# GOAL OF THE EXERCISE
Please copy out the entries until you have copied the line that contains "Within WC, ordered", beginning with the first line.

# INPUT DATA
Within DFT-PBEsol, Co2Cu3Al2 in R3m, rhombohedral (-1% biaxial strain in the (0001) plane) is found to have an atomic volume of 12 Å3/atom.

A 2D sheet of ordered Hf0.75Zr0.25Se2 was studied in WC, where its electron affinity χ equals 5.1 eV.

Within WC, ordered Sn0.25Si0.75O2 in C2/m, monoclinic is found to have a conduction-band effective mass of 0.38 m_e.

Within DFT-PBEsol, ordered In0.5Ga0.5P0.5Sb0.5 in Pmm2, orthorhombic (+1.2% biaxial strain in the (100) plane) is found to have an atomic volume of 27 Å3/atom.

GaAlSeS in P3m1 was studied in HSE06@PBE, where its computed band-gap energy equals 1.9 eV.

BC8 silicon was studied in DFT (LDA), where its shear sound speed (polycrystalline) equals 5.065 km/s and its Debye temperature derived from elastic moduli equals 639.8 K. When Si (Ia-3) is measured, the Debye temperature is 517 K (polycrystal, calorimetric, low-temperature heat capacity). When Si (Fd-3m) is measured, the transverse speed of sound is 5.35 km/s (298 K, isotropic average from elastic moduli).

Within DFT-PBEsol, W3NbSi8 in P2/m, monoclinic is found to have a formation energy of -0.5 eV per atom.

Within DFT-PBEsol, C15 CaPd2 in Fd-3m is found to have a lowest optical-branch frequency at the BZ center (negative for an imaginary mode) of 73.70 cm⁻¹.

Sn2PbSeTe2 in P3m1, trigonal was studied in DFT-PBEsol, where its density ρ equals 7.146 g/cm^3, its average nearest-neighbor distance equals 3.077 Å, its length of lattice vector a equals 4.403 Å, its unit cell dimension c equals 10.78 Å and its mean distance between the lead site and the 6 closest atoms equals 3.137 Å.

Sr2Pt5Cd5 in P-6m2, hexagonal was studied in DFT-PBE, where its electronic density of states near the Fermi level (within about 0.4 eV) equals 0.408 states/eV per atom.

Within DFT-PBE, Tl3BiF6 in Fm-3m, cubic (at 0.5 GPa) is found to have a conduction-band effective mass of 0.83 m_e.

ZnSnN2 (zinc tin nitride) in Ima2, orthorhombic was studied in DFT (LDA), where its atomic volume equals 16 Å3/atom.

PbGeSi4 in P3m1, trigonal was studied in PET-MAD-S 1.6 (machine-learned potential), where its K0 equals 66 GPa.

ordered W0.375Mo0.625N in Pmm2, orthorhombic (Pmm2 order with 44% unlike pairs) was studied in AM05 (remark: doubtful: it includes the strain energy of another functional's geometry), where its formation energy equals -0.6 eV per atom.

Cd2ZnS2Se in I-4m2, tetragonal (+1% biaxial strain in the (001) plane) was studied in DFT (LDA), where its strain energy per atom equals 0.800 meV/atom and its direction-averaged in-plane stress σip (positive for tension) equals 0.542 GPa.

La2BiAlO6 in P-6m2, hexagonal was studied in DFT-PBE, where its orientationally averaged effective hole mass (harmonic average) equals 1.143 m_e.

CsCl-type MnHg was studied in DFT-PBE, where its electronic density of states near the Fermi level (within about 0.4 eV) equals 0.608 states/eV per atom and its largest local magnetic moment (spin contribution) equals 3.817 μ_B. In experiments on it, the ordered moment is 3.9 μB (for Mn, neutron diffraction).

Within DFT-PBE, In4GaAlP6 in Pm, monoclinic (-3% uniaxial strain along [100]) is found to have an atomic volume of 24 Å3/atom.

Sn3PO4F3 in R3 was studied in DFT (LDA), where its computed minimum direct band gap equals 3.683 eV. In experiments on it, the optical gap is 4.31 eV (at room temperature, by diffuse reflectance, on a powder).

Within DFT-PBE, Cs3As5O9 in P31m is found to have an orientationally averaged effective hole mass (harmonic average) of 1.978 m_e.

cubic CsHgCl3 (+0.75% uniaxial strain along [110]) was studied in DFT-PBE (remark: without LO-TO splitting), where its top zone-centre optical mode equals 192 cm⁻¹.

K2NaGaCl6 in Fm-3m was studied in SevenNet-0 (machine-learned potential), where its atomic volume equals 27 Å3/atom.

C3Si3N8 in Pm, monoclinic was studied in DFT-PBEsol (remark: doubtful), where its formation energy equals -0.1 eV per atom.

Within DFT (r2SCAN), thorianite (thorium dioxide) (+1.8% shear strain between [001] and [110]) is found to have a lowest optical-branch frequency at the BZ center (negative for an imaginary mode) of 263.4 cm⁻¹.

# ANSWER TO THIS TASK
Within DFT-PBEsol, Co2Cu3Al2 in R3m, rhombohedral (-1% biaxial strain in the (0001) plane) is found to have an atomic volume of 12 Å3/atom.

A 2D sheet of ordered Hf0.75Zr0.25Se2 was studied in WC, where its electron affinity χ equals 5.1 eV.

Within WC, ordered Sn0.25Si0.75O2 in C2/m, monoclinic is found to have a conduction-band effective mass of 0.38 m_e.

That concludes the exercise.